■ **THINGS TO DO**:
[1] From the text on planet equilibrium temperature, list every symbol defined under "where:" along with the meaning given for it there.
[2] According to the text on planet equilibrium temperature, in what unit does the calculator take orbital distance?

■ **TEXT SHOWN**:
Estimate the equilibrium temperature of a planet from stellar luminosity, distance, and bond albedo.
Used in exoplanet habitability and climate studies.

Equilibrium Temperature

Planet Equilibrium Temperature

The equilibrium temperature is the temperature a planet would have if it were a uniformly-emitting blackbody balancing absorbed starlight against thermal re-emission. It is the simplest first-order estimate of an exoplanet’s surface conditions and a key parameter in habitable-zone studies.

Formula

T_eq = T_star × √(R_star / 2a) × (1 − A)^(1/4)

where:

  • T_star = star’s effective surface temperature (K)
  • R_star = star’s radius
  • a = orbital semi-major axis (same units as R_star)
  • A = bond albedo (fraction of light reflected, 0–1)

This calculator works in solar units: stellar luminosity L (in L_sun) and orbital distance a (in AU). The equivalent expression is:

T_eq = 278.5 × (L × (1 − A) / a²)^(1/4) K

The constant 278.5 K comes from Earth at 1 AU around a 1 L_sun star with A = 0.

■ **AVAILABLE DATA**:
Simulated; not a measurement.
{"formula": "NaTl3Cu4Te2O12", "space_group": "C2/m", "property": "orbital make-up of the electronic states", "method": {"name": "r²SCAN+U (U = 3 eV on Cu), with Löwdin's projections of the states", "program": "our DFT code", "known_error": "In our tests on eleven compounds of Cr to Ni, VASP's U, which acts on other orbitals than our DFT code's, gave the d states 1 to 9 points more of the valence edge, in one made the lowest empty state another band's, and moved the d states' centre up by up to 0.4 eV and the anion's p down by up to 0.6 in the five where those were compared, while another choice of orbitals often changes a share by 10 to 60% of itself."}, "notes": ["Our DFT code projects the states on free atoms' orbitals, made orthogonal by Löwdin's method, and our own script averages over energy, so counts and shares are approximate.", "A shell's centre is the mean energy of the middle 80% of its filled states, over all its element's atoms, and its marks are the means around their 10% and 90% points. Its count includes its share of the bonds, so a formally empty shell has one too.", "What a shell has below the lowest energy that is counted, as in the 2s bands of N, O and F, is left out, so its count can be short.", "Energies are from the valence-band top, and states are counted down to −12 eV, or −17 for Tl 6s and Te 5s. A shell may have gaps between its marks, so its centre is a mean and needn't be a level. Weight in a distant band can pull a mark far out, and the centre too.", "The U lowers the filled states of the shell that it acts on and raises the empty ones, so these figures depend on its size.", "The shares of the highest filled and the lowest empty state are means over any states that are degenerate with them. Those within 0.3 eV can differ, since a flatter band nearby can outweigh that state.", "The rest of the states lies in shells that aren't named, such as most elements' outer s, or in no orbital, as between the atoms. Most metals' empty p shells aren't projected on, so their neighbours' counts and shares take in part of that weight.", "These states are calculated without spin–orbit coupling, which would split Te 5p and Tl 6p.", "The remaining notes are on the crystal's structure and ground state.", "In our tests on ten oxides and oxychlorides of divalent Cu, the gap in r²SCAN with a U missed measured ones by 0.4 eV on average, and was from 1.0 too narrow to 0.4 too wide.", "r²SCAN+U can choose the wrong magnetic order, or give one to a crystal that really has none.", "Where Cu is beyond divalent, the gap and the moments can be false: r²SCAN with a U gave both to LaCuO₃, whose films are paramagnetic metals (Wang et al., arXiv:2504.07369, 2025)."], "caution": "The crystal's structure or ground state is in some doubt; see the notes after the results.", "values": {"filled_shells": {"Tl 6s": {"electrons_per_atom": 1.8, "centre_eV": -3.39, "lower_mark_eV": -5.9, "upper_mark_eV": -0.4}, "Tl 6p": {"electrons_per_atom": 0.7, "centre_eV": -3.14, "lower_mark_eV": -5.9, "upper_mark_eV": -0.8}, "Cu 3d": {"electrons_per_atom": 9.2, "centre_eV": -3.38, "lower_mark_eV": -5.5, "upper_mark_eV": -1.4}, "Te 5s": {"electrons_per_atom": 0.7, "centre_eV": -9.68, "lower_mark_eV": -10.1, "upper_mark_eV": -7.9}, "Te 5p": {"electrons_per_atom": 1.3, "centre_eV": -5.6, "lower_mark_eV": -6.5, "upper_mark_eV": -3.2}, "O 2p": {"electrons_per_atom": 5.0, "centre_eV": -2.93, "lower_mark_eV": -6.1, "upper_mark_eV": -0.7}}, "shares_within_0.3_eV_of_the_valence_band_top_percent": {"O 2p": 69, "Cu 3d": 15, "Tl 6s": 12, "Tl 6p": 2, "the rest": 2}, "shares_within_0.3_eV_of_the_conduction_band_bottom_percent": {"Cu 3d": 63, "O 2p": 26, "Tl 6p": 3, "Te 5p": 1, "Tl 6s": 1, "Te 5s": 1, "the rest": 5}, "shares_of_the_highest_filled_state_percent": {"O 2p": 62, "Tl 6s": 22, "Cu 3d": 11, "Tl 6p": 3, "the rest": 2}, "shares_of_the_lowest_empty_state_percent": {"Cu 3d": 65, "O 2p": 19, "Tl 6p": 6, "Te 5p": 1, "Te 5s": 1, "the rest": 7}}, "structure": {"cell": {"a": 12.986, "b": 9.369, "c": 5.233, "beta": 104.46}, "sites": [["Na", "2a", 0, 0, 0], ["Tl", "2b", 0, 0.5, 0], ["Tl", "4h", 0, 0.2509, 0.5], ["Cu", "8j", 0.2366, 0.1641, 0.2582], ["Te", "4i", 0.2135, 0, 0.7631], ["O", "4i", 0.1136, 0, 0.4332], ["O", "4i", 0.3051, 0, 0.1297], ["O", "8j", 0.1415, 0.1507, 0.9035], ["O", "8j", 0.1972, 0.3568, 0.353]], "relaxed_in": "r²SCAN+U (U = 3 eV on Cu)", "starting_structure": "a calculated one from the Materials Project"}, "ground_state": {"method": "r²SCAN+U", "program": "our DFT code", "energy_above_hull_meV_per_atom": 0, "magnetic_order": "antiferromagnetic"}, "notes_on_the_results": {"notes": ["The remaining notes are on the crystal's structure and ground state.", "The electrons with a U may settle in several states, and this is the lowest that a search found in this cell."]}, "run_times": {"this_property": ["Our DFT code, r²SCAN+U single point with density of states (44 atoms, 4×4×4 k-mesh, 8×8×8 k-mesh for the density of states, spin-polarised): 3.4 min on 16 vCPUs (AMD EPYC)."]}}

■ **SOLUTIONS BY TASK**:
[1]
- T_star: star’s effective surface temperature (K)
- R_star: star’s radius
- a: orbital semi-major axis (same units as R_star)
- A: bond albedo (fraction of light reflected, 0–1)

[2] AU